Language Link Accuracy Orthography system Phone set
Arabic Arabic G2P model 95.4 Romanized [1] GlobalPhone
Bulgarian Bulgarian G2P model 97.3 Cyrillic alphabet GlobalPhone
Croatian Croatian G2P model 92.7 Latin alphabet GlobalPhone
Czech Czech G2P model 96.8 Latin alphabet GlobalPhone
French French G2P model 93.2 Latin alphabet GlobalPhone
French French (Prosodylab) G2P model [1] 95.2 Latin alphabet Prosodylab
German German G2P model 67.0 Latin alphabet GlobalPhone
German German (Prosodylab) G2P model [3] 94.1 Latin alphabet Prosodylab
Hausa Hausa G2P model 70.1 Latin alphabet GlobalPhone
Japanese Japanese G2P model 82.1 Romanized GlobalPhone
Korean Korean G2P model 89.5 Hangul GlobalPhone
Mandarin Mandarin Pinyin G2P model 99.9 Pinyin Pinyin phones
Mandarin Mandarin Character G2P model [4] 83.2 Hanzi Pinyin phones
Polish Polish G2P model 98.8 Latin alphabet GlobalPhone
Portuguese Portuguese G2P model 86.5 Latin alphabet GlobalPhone
Russian Russian G2P model 96.4 Cyrillic alphabet GlobalPhone
Spanish Spanish G2P model 94.0 Latin alphabet GlobalPhone
Swahili Swahili G2P model 99.9 Latin alphabet GlobalPhone
Swedish Swedish G2P model 83.3 Latin alphabet GlobalPhone
Thai Thai G2P model 71.7 Thai script GlobalPhone
Turkish Turkish G2P model 83.3 Latin alphabet GlobalPhone
Ukrainian Ukrainian G2P model 98.0 Cyrillic alphabet GlobalPhone
Vietnamese Vietnamese G2P model 98.2 Vietnamese alphabet GlobalPhone
Wu Wu G2P model [5] 77.5 Hanzi GlobalPhone
[1](1, 2, 3, 4) The ProsodyLab French dictionary is based on Lexique with substitutions for numbers and special characters. Note that Lexique is known to currently not work with the aligner, see the Github issue for more information and status.
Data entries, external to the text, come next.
Computed values

| compound | space group | case | functional | work of adhesion to MgO(001) by r2SCAN+rVV10 [J/m²] |
|---|---|---|---|---|
| Sc3Hf5N8 | R-3m | - | r2SCAN+rVV10 | 0.72 |
| indium bismuth antimonide (In4Bi3Sb) | #215 | partner: MgO(001), face: (1 1 0) | r2SCAN+rVV10 | 0.25 |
Calculated properties

## BaSrNCl in R3m
DFT (PBEsol) results
frequency of the lowest Γ-point optical mode (negative values denote imaginary frequencies): 81.93 cm⁻¹

## HfSi₃O₈ in #10
rSCAN results
computed band gap: 2.38 eV

## CdPbO₂, atomically thin sheet, under an in-plane biaxial strain of +2%
MS2 results
computed Eg^dir: 3.044 eV

## Cr2AlC MAX phase in P63/mmc
DFT (PBEsol) results
enthalpy of formation: -0.23 eV atom⁻¹

## AgAu₂N in #123
SevenNet-l3i5 (machine-learned potential) results
enthalpy of formation: 0.74 eV atom⁻¹

## NbW in #156
r2SCAN meta-GGA results
computed band gap: 0.00 eV

## Pb3Ti2SnO9 in Pm, +2.25% biaxial strain in the (001) plane, other dimensions held
r²SCAN0 results
computed band gap: 4.51 eV

## TiNbSi₄ in #51, -1.5% (001) biaxial strain
DFT (PBEsol) results
D(E) averaged from about 0.4 eV below to about 0.4 eV above EF: 0.348 states/eV per atom
strain energy Es: 8.046 meV per atom
average in-plane stress (tensile positive): -6.101 GPa

## 6H-CdI2 in P-3m1, +3% biaxial strain in the (0001) plane, other dimensions held
PBE+D3(BJ) results
remark: without LO-TO splitting
top zone-centre optical mode: 135 cm⁻¹

## HfSiC₂ in #156
DFT-LDA results
me*: 0.56 mₑ

## TiVC in #156
RPBE results
D(E) averaged from about 0.2 eV below to about 0.2 eV above EF: 1.100 states/eV per atom
mean magnitude of the group velocity on the Fermi surface: 2.163 10⁵ m/s

## cesium aluminate (CsAlO₂) in #227
TPSS results
me*: 0.34 mₑ

## Fe₅CoNi₂B₈ in #6, +1% [100] uniaxial strain
DFT (PBEsol) results
D(E) averaged from about 0.4 eV below to about 0.4 eV above EF: 0.629 states/eV per atom
spin polarization near the Fermi level: -48.12 %
largest on-site spin moment: 1.032 Bohr magnetons
strain energy Es: 0.450 meV per atom
axial stress under uniaxial loading (tensile positive): 2.081 GPa

## ordered Hg₀.₇₅Zn₀.₂₅ in #221
DFT (PBE) results
D(E) averaged from about 0.2 eV below to about 0.2 eV above EF: 0.329 states/eV per atom

## HfPtS₄ in #10, +0.8% (100) biaxial strain
GLLB-SC results
computed Eg^dir: 1.439 eV

## FeAl in Pm-3m
DFT (PBEsol) results
volume per atom: 11.5 Å³ per atom
expt.: volume 12.32 Å³/atom (diffraction)

## NbMoN₂ in #187, under 10 GPa
DFT (PBEsol) results
remark: without LO-TO splitting
top zone-centre optical mode: 613 cm⁻¹

## Ba3Zr2O7 in I4/mmm
DFT (PBEsol) results
enthalpy of formation: -3.27 eV atom⁻¹

## Pd3Cd3P2 in Pm
PET-OMAD-S (machine-learned potential) results
frequency of the lowest Γ-point optical mode (negative values denote imaginary frequencies): 57.63 cm⁻¹

## Ti₂TaAg₃ in #123
DFT-LDA results
D(E) averaged from about 0.2 eV below to about 0.2 eV above EF: 0.999 states/eV per atom

## Cs₂CuInI₆ in #225, under 1 GPa
r2SCAN meta-GGA results
remark: without LO-TO splitting
top zone-centre optical mode: 133 cm⁻¹

## Pd₂CoNi in #187
SevenNet-0 (machine-learned potential) results
frequency of the lowest Γ-point optical mode (negative values denote imaginary frequencies): 57.35 cm⁻¹

## VReSe₄, atomically thin sheet, with the lattice vectors of VReS₄
r2SCAN meta-GGA results
computed band gap: 1.12 eV

## NbCoCu in #74, -1.6% (001) biaxial strain
DFT (PBEsol) results
D(E) averaged from about 0.2 eV below to about 0.2 eV above EF: 1.268 states/eV per atom
largest on-site spin moment: 0.006 Bohr magnetons
strain energy Es: 6.777 meV per atom
average in-plane stress (tensile positive): -5.415 GPa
DFT results

Compound, System, Theory, Remark, Length of the breaking Rh-O bond in the transition state [angstrom], "abs(ν_imag) at the TS, rigid slab [cm^-1]", q_Bader(ads) at the TS [e], ZPE(TS) − ZPE(reactant state) [eV]
Rh(acac)3* → Rh(acac)2* + acac* on H-precovered Rh(111) (5.1 H/nm²), "1.57 nm² cell, acac: acetylacetonate", rev-vdW-DF2, DFT didn't follow the whole path, 2.41, 141, -0.81, -0.07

1. sodium mercury bromide NaHgBr3 (Pnma): the Bethe-Salpeter equation (on r²SCAN's bands) Bethe-Salpeter binding energy E_b of the first singlet exciton 0.880 eV, exciton singlet–triplet splitting 301.5 meV, lowest bright exciton oscillator strength for optimally polarised light 0.7 per nm³, total oscillator strength per unit volume of the lowest-energy bright exciton 0.25 per nm³, E(first non-dark singlet) − E(S_1) 10 meV, E(first bright exciton) − E(S_1) 10 meV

{"compound": "Sb2Se2Te", "space_group": "R3m", "system": "neutral Sb-on-Se antisite (6-fold site), under +3% of biaxial strain in the (0001) plane, 35-atom cell, from the pure elements", "method": "PBE+D3(BJ)", "formation energy [eV]": 1.2}
{"compound": "chromium(VI) oxide", "space_group": "Ama2", "system": "neutral oxygen vacancy defect (site 3 of 3), O-rich limit, 32-atom supercell", "method": "DFT-LDA", "remark": "doubtful: it includes the strain energy of another functional's geometry", "formation energy [eV]": 2.2}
Calculated properties

crystal & case & theory & r(C-O) [Å] & length of the C-Ru bond to the substrate [Å] & Δz above the uppermost heavy atom of the adsorbate-free surface [Å] \\
\hline
bare (0001)-oriented ruthenium surface & C atom (bonded to O, and to Ru of the surface) of intact adsorbed CO, surface coverage 0.99 nm⁻² & r2SCAN+rVV10 & 1.15 & 1.88 & 2.0 \\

DFT results

FrBe<sub>2</sub>BO<sub>3</sub>F<sub>2</sub> in R32; PBEsol (remark: without LO-TO splitting); highest zone-center phonon 1283 cm-1
potassium silver zirconium selenide (KAg<sub>3</sub>ZrSe<sub>4</sub>) in P-43m, +0.8% uniaxial deformation along [110]; AM05; volume 29.5 Å³/atom
Sc<sub>4</sub>SeS<sub>5</sub> in Pm; PBEsol (remark: doubtful); mean electronic relative permittivity 8.001; long-wavelength refractive index (mean over directions) 2.829
intermetallic Mo<sub>2</sub>Pd<sub>5</sub>Ir in Amm2, shear strain of +3.38% between the [100] and [001] directions; SevenNet-0 (machine-learned potential); energy relative to the unstrained cell 3.547 meV/atom; shear stress 2.191 GPa
La<sub>3</sub>Y<sub>3</sub>InGa<sub>2</sub>Ge<sub>3</sub> in C2, under biaxial strain of -3% in the (001) plane; r²SCAN; density of states within about 0.4 eV of the Fermi level 0.641 states/eV per atom; energy relative to the unstrained cell 23.23 meV/atom; mean in-plane stress, positive in tension -5.004 GPa
intermetallic SrCaAuGa in R3m; HISS+SOC; density of states within about 0.2 eV of the Fermi level 0.539 states/eV per atom; mean Fermi velocity 5.398 10⁵ m/s
Cs<sub>2</sub>HfCl<sub>4</sub>Br<sub>2</sub> in C2/m; vdW-DF3-opt1 (remark: without LO-TO splitting); highest zone-center phonon 306 cm-1
tin cobalt germanide (SnCo<sub>3</sub>Ge<sub>2</sub>) in P6/mmm; HSE06; density of states within about 0.2 eV of the Fermi level 0.236 states/eV per atom
TlAlNP in Pmc2<sub>1</sub>; r²SCAN; density 6.309 g/cm³; mean distance to the nearest neighbour 2.117 Å; lattice constant a 3.816 Å; lattice constant b 6.446 Å; lattice constant c 5.914 Å; mean distance from the Tl site to its 2 nearest neighbours 2.345 Å
lead titanium niobium oxide (Pb<sub>2</sub>TiNbO<sub>6</sub>) in P4/mmm; r²SCAN+rVV10+SOC; volume 12.7 Å³/atom
AlBN<sub>2</sub> in R3m, +0.8% uniaxial deformation along [0001]; M11; calculated smallest direct gap 10.70 eV
calcium magnesium selenide (CaMg<sub>5</sub>Se<sub>6</sub>) in C2/m, under biaxial strain of -1% in the (100) plane; r²SCAN; lattice constant a 6.831 Å; lattice constant b 11.67 Å; lattice constant c 6.732 Å; density 4.162 g/cm³; mean distance to the nearest neighbour 2.699 Å; shortest distance from Ca to its first shell of neighbours 2.858 Å
Mg2In2O5 in R3m; rev-vdW-DF2; electron effective mass 0.25 m_e
double perovskite barium magnesium tungstate in Fm-3m; r²SCANh; calculated smallest direct gap 4.180 eV
RhIn2 in Cmc21, +3% uniaxial strain along [001], other dimensions held; r²SCAN; density of states within about 0.2 eV of the Fermi level 0.377 states/eV per atom; energy relative to the unstrained cell 7.890 meV/atom; uniaxial stress, positive in tension 3.751 GPa
indium(III) phosphate in I4<sub>1</sub>/amd; HSE06; calculated smallest direct gap 5.171 eV; hole mass (harmonic mean over directions) 2.752 m_e
In<sub>6</sub>PAs<sub>4</sub>Sb in P3m1; TPSSh; calculated band gap 0.31 eV
intermetallic HfPdAgGa in F-43m; PBEsol+SOC; volume 16.4 Å³/atom
LiTiNO in Pmmn; PBEsol; calculated band gap 1.08 eV
Ti2Ru in Cmcm; PET-OMAD-S (machine-learned potential); energy relative to the P4/mmm structure -32.88 meV/atom
intermetallic HfScCu in P4/nmm; r²SCAN; density of states within about 0.2 eV of the Fermi level 1.182 states/eV per atom; Drude plasma energy (mean over directions) 3.673 eV; Drude plasma energy (in the basal plane) 3.995 eV; resistivity times mean free path, ρλ (mean over directions) 12.08 10⁻¹⁶ Ω m²; resistivity times mean free path, ρλ (in the basal plane) 10.36 10⁻¹⁶ Ω m²; resistivity times mean free path, ρλ (along c) 18.09 10⁻¹⁶ Ω m²
Pb<sub>4</sub>SSe<sub>2</sub>Te in P2/m; LDA; formation energy -0.50 eV/atom
hafnium palladium platinum germanide (Hf<sub>4</sub>PdPt<sub>3</sub>Ge<sub>4</sub>) in P-43m; OFR2; hole mass (harmonic mean over directions) 0.352 m_e
Li<sub>2</sub>HgSiS<sub>2</sub>Se<sub>2</sub> in Fmm2; LDA; electron effective mass 0.20 m_e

Calculated properties

compound	symmetry	system	theory	result
Nb2Co2GaSb	I-42d	-	HSE06	theoretical direct band gap 1.261 eV
Sn2CdPb5Te8	Cm	-	LDA	theoretical direct band gap 0.732 eV
SnLi8SiO8	Amm2	-	HSE06	theoretical direct band gap 5.302 eV
Mg6S3Se2Te	R3m	-	HSE06	theoretical direct band gap 2.238 eV
C6Cl2N2S4	P21/c	at 6 GPa	DD-r2SCANH	theoretical direct band gap 1.216 eV
LiRbGeF6	P312	-	PBEsol	theoretical direct band gap 6.250 eV
TiAgLaO4	P4/nmm	-	B1WC	theoretical direct band gap 3.005 eV
CdPb3S2Se2	R3m	-	r2SCAN+rVV10	theoretical direct band gap 0.828 eV
Pb2SnTiO6	P4/mmm	-	QSGW	theoretical direct band gap 3.735 eV; median optical excitation energy 7.980 eV
Al5NPAs3	R3m	under 1.5 GPa pressure	mBJ	theoretical direct band gap 0.640 eV
CaO2 (calcium peroxide)	I4/mmm	under 4 GPa pressure	DD-RSH-CAM	theoretical direct band gap 7.071 eV
NiRbCsH4	I-4m2	-	mTASK	theoretical direct band gap 3.165 eV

DFT results

[PBEsol] Hf4Ni7Ge6 [Im-3m], pressurized to 2.5 GPa: density of states N(E) averaged over approximately E_F ± 0.4 eV = 0.731 states/eV per atom
[HSE06] HfPt6Al [Amm2]: density of states N(E) averaged over approximately E_F ± 0.4 eV = 0.378 states/eV per atom
[PBEsol] Ti2NbSn [P42/mmc], on the lattice of Ti2VSn: density of states N(E) averaged over approximately E_F ± 0.4 eV = 1.351 states/eV per atom
[optPBE-vdW] In5Zn [Pmma], using the Mg5Zn cell parameters: density of states N(E) averaged over approximately E_F ± 0.4 eV = 0.453 states/eV per atom
[PBEsol] Sc4Ni6SiGe [P-3m1], +0.8% axial strain in the [11-20] direction: density of states N(E) averaged over approximately E_F ± 0.4 eV = 0.623 states/eV per atom, elastic strain energy = 0.658 meV atom⁻¹, uniaxial tensile stress (negative in compression) = 1.855 GPa
[LDA] HfTa2W8 [C2/m], +1.5% axial strain in the [001] direction: density of states N(E) averaged over approximately E_F ± 0.4 eV = 0.516 states/eV per atom
[LDA] TaSn2Pt2Te10 [C2/m]: density of states N(E) averaged over approximately E_F ± 0.4 eV = 0.509 states/eV per atom
[HSEsol+SOC] LaCu3O4 [Pm-3n], pressurized to 12 GPa: density of states N(E) averaged over approximately E_F ± 0.4 eV = 0.289 states/eV per atom
[PBEsol] Co4NiVS8 [R3m], +1% biaxial strain in the (0001) plane: density of states N(E) averaged over approximately E_F ± 0.4 eV = 0.516 states/eV per atom, spin polarization near E_F = -7.13 %, maximum atom-resolved spin moment = 0.644 Bohr magnetons, elastic strain energy = 1.997 meV atom⁻¹, mean in-plane stress σ_∥ (positive = tensile) = 2.261 GPa
[vdW-DF] HfCoGe [Pnma], +1.5% axial strain in the [010] direction: density of states N(E) averaged over approximately E_F ± 0.4 eV = 0.708 states/eV per atom
[OFR2] Al3B4N4P3 [Imm2] (remark: doubtful): density of states N(E) averaged over approximately E_F ± 0.4 eV = 0.135 states/eV per atom
[HSE06] HfNb3In2 [P1]: density of states N(E) averaged over approximately E_F ± 0.4 eV = 0.538 states/eV per atom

Calculated properties

| Compound | Symmetry | System | Functional | avg. 1NN radial relaxation around the defect (+ outward, − inward) [angstrom] | max. displacement of host atoms [angstrom] |
|---|---|---|---|---|---|
| La4RhPd intermetallic | P4/mcc | neutral palladium vacancy (V_Pd), 24-atom supercell | r2SCAN meta-GGA | 0.009 | 0.113 |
DFT-PBEsol run on B82 Ni2In finished: ΔE_f = 0.00 eV atom⁻¹
CHGNet 0.3.0 (machine-learned potential) run on L10 NiMn (P4/mmm) (remark: without LO-TO splitting) finished: top zone-centre optical mode = 130 cm-1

Simulation summary

Crystal & Case & Method & Remark & Intrinsic switching field from the maximum slope of the energy path, forward [MV/cm] & Theoretical intrinsic coercivity from the steepest slope of the polarization-reversal path, backward [MV/cm] \\
\hline
Hf$_{0.5}$Zr$_{0.5}$O$_{2}$:Mg (Pca2₁, 6.25% cation-site substitution, 3.12% of O sites vacant for charge balance) & zero external stress, single Hf$_{15}$Zr$_{15}$Mg$_{2}$O$_{62}$ SQS cell, concerted ferroelectric switching by O migration across the cation layers via Pbcm & r2SCAN meta-GGA & the same calculation in r2SCAN+rVV10 missed its lab check; real films switch at far lower fields & 21.2 & 14.9 \\
ZrO$_{2}$:Y (Pca2₁, 6.25% cation-site substitution, 1.56% of O sites vacant for charge balance) & (111) film, -1% biaxial strain, Zr$_{30}$Y$_{2}$O$_{63}$ SQS cell, homogeneous polarization switching via Pbcm with O crossing the cation planes & r2SCAN meta-GGA & the same calculation in r2SCAN+rVV10 missed its lab check; real films switch at far lower fields & 15.4 & 14.5 \\
wurtzite Al$_{0.75}$Sc$_{0.25}$N with Be on 4.17% of the cation sites and O on 4.17% of the anion sites & zero stress, one Al$_{34}$Sc$_{12}$Be$_{2}$N$_{46}$O$_{2}$ SQS supercell, coherent switching path through the planar layered-hexagonal structure & DFT-LDA & the same calculation in r2SCAN+rVV10 missed its lab check; real films switch at far lower fields & 12.6 & 12.2 \\
ZrO$_{2}$:Sc (Pca2₁, 6.25% cation-site substitution, 1.56% of O sites vacant for charge balance) & (001) epitaxial film, biaxial strain of 0%, alloy modelled by one Zr$_{30}$Sc$_{2}$O$_{63}$ SQS, spatially uniform switching where the spacer layers turn polar and the polar layers turn into spacers & DFT (PBEsol) & the same calculation in r2SCAN+rVV10 missed its lab check; real films switch at far lower fields & 8.1 & 6.6 \\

ZrS2, two-dimensional crystal, at the lattice parameters of SnS2
functional: r²SCAN
remark: without LO-TO splitting
top optical phonon: 355 cm-1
First-principles data

Formula	Symmetry	Case	Method	Result
CaMgO2	R-3m	-	GGA-PBE	density ρ 3.385 g/cm3; average nearest-neighbor distance 2.244 Å
monoclinic Sr2RuSnO6 (strontium ruthenium tin oxide)	C2/m	+2% isotropic strain within the (100) plane	GGA-PBE	a-axis length 9.823 Å; b-axis lattice constant 5.798 Å; unit-cell edge length c 5.887 Å; density ρ 6.024 g/cm3; average nearest-neighbor distance 2.133 Å; shortest center-to-vertex distance in the O coordination polyhedron 2.012 Å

Pb$_{17}$BiTi$_6$O$_{36}$ [Pm] was studied in r2SCAN+rVV10, where its net magnetic moment equals 0.00 μB per atom.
| crystal | space group | theory | energy of formation [eV/atom] |
|---|---|---|---|
| Bi1 O6 Sr2 Ta1 | Fm-3m, cubic | SCAN | -2.67 |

[2]Please see the GlobalPhone documentation for how the romanization was done for Arabic.
[3](1, 2) The German dictionary used in training is available in the ProsodyLab dictionary repository. See for more information on the CELEX phone set for German and how it maps to other phonesets.
[4]The Mandarin character dictionary that served as the training data for this model was built by mapping between characters in .trl files and pinyin syllables in .rmn files in the GlobalPhone corpus.
[5]The Wu G2P model was trained a fairly small lexicon, so it likely does not have the coverage to be a robust model for most purposes. Please check carefully any resulting dictionaries, as they are likely to have missing syllables from from unknown symbols.